After the Crash

after the crashPublished: 2015
Author: Michel Bussi

An intelligent and unique thriller


Time for a confession – I’m terrified of flying, I hate it with a passion. There are so many strange noises and bumps and dangers that I don’t understand and can’t control. I have recurring dreams where I either witness a plane crash or am on a plane which is taking off in the middle of a city centre and having to negotiate high rise office buildings and motorway flyovers. My biggest fear isn’t, however, flying. It’s not flying. It’s crashing to the ground or into the side of a mountain at 500 miles per hour – the very scenario at the heart of Michel Bussi’s intriguing thriller After the Crash.

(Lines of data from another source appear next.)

[LAK on r2SCAN geometries] amorphous InGaZnO4, O atom (bonded to 3 In and 1 Ga at 2.04 to 2.38 Å), defect-free, quenched sample 5 (remark: such values missed their lab check; a learned potential made the glass): nuclear quadrupole coupling constant C_Q of ¹⁷O = -1.13 MHz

{"formula": "CaAl2Si2", "sg": "P-3m1", "xc": "r2SCAN+rVV10", "electric field gradient Vzz at the Al site [10²¹ V/m²]": 0.39, "Al quadrupolar asymmetry parameter ηQ": 0.00, "highest nuclear quadrupole resonance frequency of ²⁷Al [MHz]": 0.41, "²⁷Al nuclear quadrupole coupling constant CQ [MHz]": 1.37}
{"formula": "K₂GaAlSi₂", "sg": "P-6m2", "xc": "r2SCAN+rVV10", "electric field gradient Vzz at the Al site [10²¹ V/m²]": 5.51, "Al quadrupolar asymmetry parameter ηQ": 0.00, "highest nuclear quadrupole resonance frequency of ²⁷Al [MHz]": 5.86, "²⁷Al nuclear quadrupole coupling constant CQ [MHz]": 19.55}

First-principles data

RhCoP(100) (space group P4/nmm, no. 129), t_film = 3.5 Å by hybrid DFT (HSE06) (remark: doubtful) -> work function Φ 4.7 eV
digallium pentatelluride, sheet by DFT (LDA) -> electron affinity 4.4 eV
Hf3ZrS2Se6 (space group P1, no. 1), neutral vacant Se site (site 4 of 4), simulation box of 36 atoms by r2SCAN+D3(BJ) -> mean outward displacement of first-shell atoms from the defect site 0.371 Å, largest displacement magnitude among host-lattice atoms 0.374 Å
tantalum disulphide (space group R-3m, no. 166), W dopant on a Ta site, sublattice concentration 1/8 by r2SCAN+D3(BJ) -> density of states within about 0.4 eV of the Fermi energy 0.453 states/eV per atom
SrSb2 (space group P21/m), (010) surface, 8.7 Å film by DFT-PBEsol -> work function Φ 3.4 eV
Ti4CuZn(110) (space group P4/mmm, no. 123), t_film = 4.1 Å by DFT-PBEsol -> work function Φ 4.1 eV
RbTlIn2I3Cl (space group Pm) by hybrid DFT (HSE06) -> me* 0.42 m_0
Ir3Ni7(100) (space group C2/m, no. 12), t_film = 12.6 Å by v2-sregTM -> density of states within about 0.2 eV of the Fermi energy 1.710 states/eV per atom
LaIr3Ni2 (space group P6/mmm), Pd substituting for Ni, 1 in 12 by r2SCAN+rVV10 -> energy of substitution 0.2 eV
SnBi4S7 (space group P-3m1, no. 164), Cl dopant on a S site (site 2 of 4), sublattice concentration 1/21 by hybrid DFT (HSE06) (remark: doubtful: it includes the strain energy of another functional's geometry) -> energy of substitution -0.1 eV
PtNi3Al6 (space group P3m1), (11-20) surface, 6.1 Å film by hybrid DFT (HSE06) (remark: doubtful: it includes the strain energy of another functional's geometry) -> surface energy γ 1.8 J m-2
YNi2Sb2, (100) film, approximately 9 Å thick, indexed in the ordered unit cell, with Cu on the outermost Ni sites by DFT-PBEsol -> density of states within about 0.2 eV of the Fermi energy 0.543 states/eV per atom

Just before Christmas 1980 a plane crashes into a mountain on the Swiss/French border. 168 of the 169 people onboard are killed in the ensuing fireball but one passenger survives, a three month old baby is thrown from the wreckage. Two families come forward claiming the child as their own – the wealthy and ruthless de Carvilles and the poor but loving Vitrals. Who is the child – Emilie or Lyse-Rose? Over the following 18 years a private investigator works tirelessly but ultimately unsuccessfully to uncover the truth. As all hope fades and he contemplates suicide, a chance discovery promises to finally solve the mystery however he is murdered before he can bring the truth to light.

I was hooked from the first page of After the Crash until the very end, for a couple of nights I stayed up much later than I intended in order to find out exactly what had happened in December 1980 and who the child actually was. As with several books I’ve read recently, the action takes place in two timeframes with flashbacks fleshing out the narrative. In this, unlike other books, the switching of timelines feels seamless and it reads as one complete story rather than two different stories told concurrently.

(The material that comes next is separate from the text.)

r2SCAN+rVV10 gives tetragonal Al$_2$AsSe$_4$ [P4/nnc, tetragonal] an average QTAIM charge of Al of 2.22 e, an average QTAIM charge of As of 0.50 e and an average QTAIM charge of Se of -1.24 e.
Simulation summary

With GGA-PBEsol, we obtain for Mn3TeO6 (space group #148) (under uniaxial strain of -1% in the [11-20] direction) a largest spin moment on one atom of 4.431 μB, an energy relative to the unstrained cell of 0.504 meV/atom and a uniaxial stress, positive in tension of -1.192 GPa. With GGA-PBEsol, we obtain for trirutile CoTa2O6 (FM state) a largest spin moment on one atom of 2.548 μB. Calculations on Sr2CoVO6 (space group #123) (at 8 gigapascals) with LDA (remark: doubtful) yield a largest spin moment on one atom of 1.316 μB. With GGA-PBEsol, we obtain for Ba2CoSe2O6Cl2 (space group #58) (under uniaxial strain of -1.5% in the [010] direction) a largest spin moment on one atom of 2.540 μB, an energy relative to the unstrained cell of 0.461 meV/atom and a uniaxial stress, positive in tension of -0.491 GPa. With r²SCAN, we obtain for CuCrTaO4 (space group #91) a largest spin moment on one atom of 3.710 μB. Calculations on LiFeS2O8 (space group #12) (+1.5% biaxial strain in (100), no Poisson relaxation) with GGA-PBEsol yield a largest spin moment on one atom of 3.780 μB, an energy relative to the unstrained cell of 1.655 meV/atom and a mean in-plane stress, positive in tension of 1.608 GPa. In the lab, unstrained LiFeS2O8 (P21/c) shows an ordered moment of 4.33 μB (for Fe, 1.85 K, neutron powder diffraction). With PBE+U, we obtain for EuScCu12As7 (space group #174) a largest spin moment on one atom of 6.700 μB. Calculations on Gd2O3 (space group #191) with LDA yield a largest spin moment on one atom of 6.904 μB. With mBJ, we obtain for MnCdTe2 (space group #160) (at 2 gigapascals) (remark: not the ground state) a largest spin moment on one atom of 4.392 μB. Calculations on Mn2OSe (space group #115) ((001) biaxial strain, ε = +2%) with mBJ yield a largest spin moment on one atom of 4.135 μB. Calculations on CuCrO2 (space group C2/m) with optB86b-vdW yield a largest spin moment on one atom of 2.760 μB. When CuCrO2 (R-3m) is measured, the ordered moment is 2.8 μB (single crystal, for Cr, 5 K, neutron diffraction). With PBE+U, we obtain for Rb2Sb2Fe2O7 (space group P-3m1) a largest spin moment on one atom of 4.180 μB.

The characters are all fully fleshed out and complex – even those who aren’t likeable have their sympathetic moments. I particularly had real sympathy for Malvina, the sister of one of the babies on the plane driven to insanity by the situation and her apparent loss. Her extreme actions are somehow forgivable because of her background.

There are a number of twists and turns, only one or two of which I saw coming and by the end I did have a little bit of fatigue. There’s also a degree of suspension of disbelief required and once or twice that did test my patience. Despite that, I really did enjoy After the Crash. It’s an intelligent and gripping thriller unlike anything else I’ve read in a long time.